Petroleum–Oil and Natural Gas
Oil and natural gas together make Petroleum which is Latin for “rock oil,” is a fossil fuel, meaning it was made naturally from decaying prehistoric plant and animal remains. It is a mixture of hundreds of different hydrocarbons molecules containing hydrogen and carbon that exist sometimes as a liquid (crude oil) and sometimes as a vapor (natural gas).
How is Petroleum Formed?
Oil and natural gas were formed from the remains of prehistoric plants and animals—that’s why they’re called “fossil fuels!” Hundreds of millions of years ago, prehistoric plant and animal remains settled into the seas along with sand, silt and rocks. As the rocks and silt settled, layer upon layer piled up in rivers, along coastlines and on the sea bottom trapping the organic material. Without air, the organic layers could not rot away. Over time, increasing pressure and temperature changed the mud, sand and silt into rock (known as source rock) and slowly “cooked” the organic matter into Petroleum Over millions of years, the oil and gas that formed in the source rock deep within the Earth moved upward through tiny, connected pore spaces in the rocks.
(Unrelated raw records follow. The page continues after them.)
dissociation of adsorbed SiHCl2 into adsorbed SiCl2 and H on Mo(110) / harmonic transition-state theory on RPBE//rev-vdW-DF2 (remark: further bonds break past the saddle) / log10(k1/s⁻¹), forward step, T = 200 °C 12.7 / log10(k1/s⁻¹), forward step, T = 300 °C 12.8 / log10(k1/s⁻¹), forward step, T = 400 °C 13.0 / common logarithm of the rate constant of the back reaction in s⁻¹ per site, at 300 °C and unit coverages 12.5
surface reaction NH2(a) → NH(a) + H(a) on Ru(0001) at a pre-existing NH coverage of 9.8 nm⁻², A = 1.02 nm² / harmonic transition-state theory on rev-vdW-DF2 (remark: this method missed its lab check on clean surfaces' barriers; the layer rearranges into a higher form than its reference, and a lower one may exist; the barrier may be too high, as the path starts above the reactants' lowest state) / log10(k1/s⁻¹), forward step, T = 200 °C 2.8 / log10(k1/s⁻¹), forward step, T = 300 °C 4.6 / log10(k1/s⁻¹), forward step, T = 400 °C 5.9
the reaction CH3CNCH3* → CH3CNCH2* + H* on Al/Ir-terminated IrAl(110) / harmonic transition-state theory on rev-vdW-DF2 (remark: this method missed its lab check on barriers; a stray imaginary mode, so a lower structure may lie near) / log10(k1/s⁻¹), forward step, T = 200 °C 2.1 / log10(k1/s⁻¹), forward step, T = 300 °C 4.0 / log10(k1/s⁻¹), forward step, T = 400 °C 5.4 / common logarithm of the rate constant of the back reaction in s⁻¹ per site, at 300 °C and unit coverages 7.0
reaction AlH(CH3)2F* → AlH(CH3)F* + CH3* on Al-terminated γ-TiAl(110) / harmonic transition-state theory on rev-vdW-DF2 (remark: this method missed its lab check on barriers; further bonds break past the saddle) / log10(k1/s⁻¹), forward step, T = 200 °C 9.0 / log10(k1/s⁻¹), forward step, T = 300 °C 9.4 / log10(k1/s⁻¹), forward step, T = 400 °C 9.6 / common logarithm of the rate constant of the back reaction in s⁻¹ per site, at 300 °C and unit coverages 8.7
C2H4 + O → CH2CH + OH reaction with all species adsorbed on W(110) / harmonic transition-state theory on rev-vdW-DF2 (remark: this method missed its lab check on barriers) / log10(kf/s⁻¹) at 200 °C, per site at unit coverages -0.9 / log10(kf/s⁻¹) at 300 °C, per site at unit coverages 1.6 / log10(kf/s⁻¹) at 400 °C, per site at unit coverages 3.3 / common logarithm of the rate constant of the back reaction in s⁻¹ per site, at 300 °C and unit coverages 6.9
reaction SiH2SiH2* → 2 SiH2* on Co/Si-terminated CoSi(100) precovered with 12.8 Si per nm², A = 1.17 nm² / harmonic transition-state theory on r²SCAN+rVV10//rev-vdW-DF2 (remark: the same calculation in rev-vdW-DF2 missed its lab check on clean surfaces' barriers; the surface itself rearranges; the slab's lower magnetic state isn't used) / log10(k1/s⁻¹), forward step, T = 200 °C 0.9 / log10(k1/s⁻¹), forward step, T = 300 °C 3.1 / log10(k1/s⁻¹), forward step, T = 400 °C 4.6
reaction Ti(N(CH3)2)N* → TiN* + N(CH3)2* on N/Ti-terminated TiN(100) / harmonic transition-state theory on rev-vdW-DF2 (remark: this method missed its lab check on barriers) / log10(k1/s⁻¹), forward step, T = 200 °C -6.6 / log10(k1/s⁻¹), forward step, T = 300 °C -3.2 / log10(k1/s⁻¹), forward step, T = 400 °C -0.8 / common logarithm of the rate constant of the back reaction in s⁻¹ per site, at 300 °C and unit coverages 6.9
bond-breaking step that turns adsorbed SiHI2 into adsorbed SiI2 plus hydrogen adatom on Co/Si-terminated CoSi2(110) / harmonic transition-state theory on optB88-vdW//rev-vdW-DF2 (remark: the same calculation in rev-vdW-DF2 missed its lab check on barriers) / log10(k1/s⁻¹), forward step, T = 200 °C 10.7 / log10(k1/s⁻¹), forward step, T = 300 °C 11.1 / log10(k1/s⁻¹), forward step, T = 400 °C 11.4
reaction MoF6* + SiH3* → MoF5* + SiH3F* on Si-terminated hexagonal MoSi2(10-11) / harmonic transition-state theory on rev-vdW-DF2 (remark: this method missed its lab check on barriers; the surface itself rearranges; only an estimate, as no saddle converged; further bonds break past the saddle) / log10(kf/s⁻¹) at 200 °C, per site at unit coverages -5.9 / log10(kf/s⁻¹) at 300 °C, per site at unit coverages -2.7 / log10(kf/s⁻¹) at 400 °C, per site at unit coverages -0.4 / common logarithm of the rate constant of the back reaction in s⁻¹ per site, at 300 °C and unit coverages -4.7
the reaction CHNH2* → CNH2* + H* on Rh(111) / harmonic transition-state theory on r²SCAN+rVV10//rev-vdW-DF2 (remark: the same calculation in rev-vdW-DF2 missed its lab check on barriers; the slab's lower magnetic state isn't used) / log10(k1/s⁻¹), forward step, T = 200 °C 10.4 / log10(k1/s⁻¹), forward step, T = 300 °C 11.1 / log10(k1/s⁻¹), forward step, T = 400 °C 11.6 / common logarithm of the rate constant of the back reaction in s⁻¹ per site, at 300 °C and unit coverages 3.7
the reaction Ta(NH3)F5* → TaF5* + NH3* on N-terminated ε-TaN(10-11) / harmonic transition-state theory on RPBE//rev-vdW-DF2 (remark: the barrier may be far too high, as the path may not begin at the reactant's lowest pose) / log10(k1/s⁻¹), forward step, T = 200 °C 2.3 / log10(k1/s⁻¹), forward step, T = 300 °C 4.4 / log10(k1/s⁻¹), forward step, T = 400 °C 5.8 / common logarithm of the rate constant of the back reaction in s⁻¹ per site, at 300 °C and unit coverages -0.9
reaction Ru(acac)2* → Ru(acac)* + acac* on Al-terminated RuAl(100), acac: acetylacetonate / harmonic transition-state theory on optB88-vdW//rev-vdW-DF2 (remark: the same calculation in rev-vdW-DF2 missed its lab check on barriers) / log10(k1/s⁻¹), forward step, T = 200 °C 4.1 / log10(k1/s⁻¹), forward step, T = 300 °C 5.7 / log10(k1/s⁻¹), forward step, T = 400 °C 6.9 / common logarithm of the rate constant of the back reaction in s⁻¹ per site, at 300 °C and unit coverages 8.8
surface reaction CH3NCH_ads → CH3N_ads + CH_ads at the Al/Co-terminated (110) surface of CoAl / harmonic transition-state theory on rev-vdW-DF2 (remark: this method missed its lab check on barriers) / log10(k1/s⁻¹), forward step, T = 200 °C 2.2 / log10(k1/s⁻¹), forward step, T = 300 °C 4.2 / log10(k1/s⁻¹), forward step, T = 400 °C 5.5 / common logarithm of the rate constant of the back reaction in s⁻¹ per site, at 300 °C and unit coverages 1.8
reaction Ir(C2H4)2(Cp)* → Ir(cyclo[CCHCHCHCH])(C2H4)2* + H* on Ir(211) precovered with 5.5 H per nm², A = 1.82 nm² / harmonic transition-state theory on r²SCAN+rVV10//rev-vdW-DF2 (remark: the same calculation in rev-vdW-DF2 missed its lab check on clean surfaces' barriers; may be too fast, as any rise to the separated fragments isn't counted) / log10(k1/s⁻¹), forward step, T = 200 °C 5.5 / log10(k1/s⁻¹), forward step, T = 300 °C 7.0 / log10(k1/s⁻¹), forward step, T = 400 °C 8.0 / log10(reaction probability per collision from the gas) at 300 °C, site blocking by the layer ignored 0.0
splitting of CHNH* into CH* and NH* on the TaSi2(10-12) surface with silicon as the outermost layer / harmonic transition-state theory on r²SCAN+rVV10//rev-vdW-DF2 (remark: the same calculation in rev-vdW-DF2 missed its lab check on barriers) / log10(k1/s⁻¹), forward step, T = 200 °C 7.6 / log10(k1/s⁻¹), forward step, T = 300 °C 8.6 / log10(k1/s⁻¹), forward step, T = 400 °C 9.3
the reaction CH2CH* → C2H2* + H* on Al/Rh-terminated RhAl(110) / harmonic transition-state theory on RPBE//rev-vdW-DF2 / log10(k1/s⁻¹), forward step, T = 200 °C 5.5 / log10(k1/s⁻¹), forward step, T = 300 °C 6.8 / log10(k1/s⁻¹), forward step, T = 400 °C 7.7 / common logarithm of the rate constant of the back reaction in s⁻¹ per site, at 300 °C and unit coverages 3.4
SiI2CH2CHCH2* dissociation to SiICH2CHCH2* + I* on Si-terminated PtSi(011) (cell axes ordered b < a < c) / harmonic transition-state theory on rev-vdW-DF2 (remark: this method missed its lab check on barriers) / log10(k1/s⁻¹), forward step, T = 200 °C 10.9 / log10(k1/s⁻¹), forward step, T = 300 °C 11.2 / log10(k1/s⁻¹), forward step, T = 400 °C 11.4 / common logarithm of the rate constant of the back reaction in s⁻¹ per site, at 300 °C and unit coverages 8.0
reaction HiPr-amd* → iPr-amd* + H* on Ni-terminated δ-Ni2Si(100) (axes b < a < c), HiPr-amd: N,N'-diisopropylacetamidine, iPr-amd: N,N'-diisopropylacetamidinate / harmonic transition-state theory on rev-vdW-DF2 (remark: this method missed its lab check on barriers) / log10(k1/s⁻¹), forward step, T = 200 °C 3.3 / log10(k1/s⁻¹), forward step, T = 300 °C 5.1 / log10(k1/s⁻¹), forward step, T = 400 °C 6.4 / common logarithm of the rate constant of the back reaction in s⁻¹ per site, at 300 °C and unit coverages 3.8 / log10 of the reactive sticking coefficient at 300 °C 0.0
reaction Ti(N(CH3)2)3(Cp)* → Ti(N(CH3)2)2(Cp)* + N(CH3)2* on Si-terminated C49-TiSi2(021) (axes a < c < b) / harmonic transition-state theory on r²SCAN+rVV10//rev-vdW-DF2 (remark: the same calculation in rev-vdW-DF2 missed its lab check on barriers) / log10(k1/s⁻¹), forward step, T = 200 °C 3.8 / log10(k1/s⁻¹), forward step, T = 300 °C 5.0 / log10(k1/s⁻¹), forward step, T = 400 °C 5.8 / common logarithm of the rate constant of the back reaction in s⁻¹ per site, at 300 °C and unit coverages -8.2 / log10 of the reactive sticking coefficient at 300 °C -4.3
dissociation of adsorbed Ni(CH2CHCH2) into Ni* and CH2CHCH2* on Ni/Si-terminated NiSi(111) / harmonic transition-state theory on r²SCAN+rVV10//rev-vdW-DF2 (remark: the same calculation in rev-vdW-DF2 missed its lab check on barriers; the saddle has no imaginary mode on a rigid slab) / log10(k1/s⁻¹), forward step, T = 200 °C 2.5 / log10(k1/s⁻¹), forward step, T = 300 °C 4.3 / log10(k1/s⁻¹), forward step, T = 400 °C 5.5 / common logarithm of the rate constant of the back reaction in s⁻¹ per site, at 300 °C and unit coverages -0.9
dissociation of adsorbed CH2C(C)OH into adsorbed CHC(C)OH and H on Cu(111) / harmonic transition-state theory on optB88-vdW//rev-vdW-DF2 (remark: the same calculation in rev-vdW-DF2 missed its lab check on barriers) / log10(k1/s⁻¹), forward step, T = 200 °C -2.4 / log10(k1/s⁻¹), forward step, T = 300 °C 0.2 / log10(k1/s⁻¹), forward step, T = 400 °C 2.0 / common logarithm of the rate constant of the back reaction in s⁻¹ per site, at 300 °C and unit coverages 7.4
the reaction C2H2* → CHC* + H* on Al/Ni-terminated NiAl(110) / harmonic transition-state theory on optB88-vdW//rev-vdW-DF2 (remark: the same calculation in rev-vdW-DF2 missed its lab check on barriers) / log10(k1/s⁻¹), forward step, T = 200 °C -0.7 / log10(k1/s⁻¹), forward step, T = 300 °C 1.8 / log10(k1/s⁻¹), forward step, T = 400 °C 3.5 / common logarithm of the rate constant of the back reaction in s⁻¹ per site, at 300 °C and unit coverages 4.7 / log10 of the reactive sticking coefficient at 300 °C 0.0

Calculated properties

An O atom (bonded to 4 Zn; 2.61 Å from the defect) at an O vacancy holding one H (charge -1; as H on metal; the missing O was bonded to 2 In and 1 Ga; nearest metals Zn at 1.7 Å, In at 2.0 Å, In at 2.5 Å, Zn at 3.0 Å and Ga at 3.5 Å) in amorphous InGaZnO4 quenched at 270 K/ps was studied in HSE06 on r²SCAN geometries (remark: such values missed their lab check; a learned potential made the glass; it may ionize in a larger cell; metals trap two of the electrons, and in HSE06 such forms are almost never as stable as charge +1), where its NQCC C_Q for ¹⁷O equals -2.71 MHz.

Some seeped out at the Earth’s surface, but most of the Petroleum hydrocarbons were trapped by nonporous rocks or other barriers. These underground traps of oil and gas are called reservoirs. Reservoirs are not underground “lakes” of oil; they are made up of porous and permeable rocks that can hold significant amounts of oil and gas within their pore spaces. Some reservoirs are hundreds of feet below the surface, while others are thousands of feet underground.